PDF Parsing
You can enable PDF file crawling by setting crawl_pdfs
target option to true in the findkit.toml file.
Any page with a content type of application/pdf
will be parsed as a PDF. If
walk_links
is disabled the crawler will still walk any
links with a pathname ending with .pdf
in order to find the PDF files as they
are commonly not listed in sitemaps.
Title
PDF title is read from the filename in the Content-Disposition
header. If
this header is not available title is parsed from url pathname.
/path/to/my-awesome-pdf.pdf
--> my-awesome-pdf
.
Language
The language is taken from the Content-Language
response header if present,
otherwise language detection tools are used to automatically detect the
language from the PDF content.
Limits
By default only the first 50 pages are read from the PDF files but the page
range can be customized by adding a response header x-findkit-pdf-page-range: [start]-[end]
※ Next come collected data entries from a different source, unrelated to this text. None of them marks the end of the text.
Y₄Ge₅Si₂ in P2/m; DFT-r2SCAN; shear modulus: 47 GPa; Young's modulus E: 119 GPa
TlAlI₄ in P2₁/c; r²SCAN+rVV10; shear modulus: 5 GPa; Young's modulus E: 12 GPa
Zn₇TiTa₈O₂₈ in P1; DFT-r2SCAN; shear modulus: 51 GPa; Young's modulus E: 134 GPa
Y2GeS in R-3m; DFT-r2SCAN; shear modulus: 48 GPa; Young's modulus E: 119 GPa
ZrSn₂F₈ in P1̄; r²SCAN+rVV10; shear modulus: 15 GPa; Young's modulus E: 36 GPa
ZrCuZn₅ in P4/mmm; DFT-r2SCAN; shear modulus: 56 GPa; Young's modulus E: 142 GPa
Mg₂Si₅N₈ in P2₁; DFT-r2SCAN; shear modulus: 98 GPa; Young's modulus E: 236 GPa
Ac₂HgS₄ in C2/m; DFT-r2SCAN; shear modulus: 16 GPa; Young's modulus E: 42 GPa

. For example in order to take first 100 pages respond with
x-findkit-pdf-page-range: 1-100
.
The maximum PDF file size is 10 MiB. If the file is bigger the crawler will just ignore the file completely. Also our index only indexes roughly the first 100kb of the parsed text. The PDF parsing is provided as best effort basis. Any PDF might be skipped if it is determined to be too complex to parse.
Tags
A pdf
tag is automatically added to all parsed PDF files. The tag is by
default down boosted with 0.2
weight with
tagBoost
to avoid PDFs from appearing as the first
results as PDFs tend to be longer and thus have higher scores than html
pages. This behavior can disabled setting pdf boost to 1.
const ui = new FindkitUI({
publicToken: "<TOKEN>",
params: {
tagBoost: {
pdf: 1,
},
},
});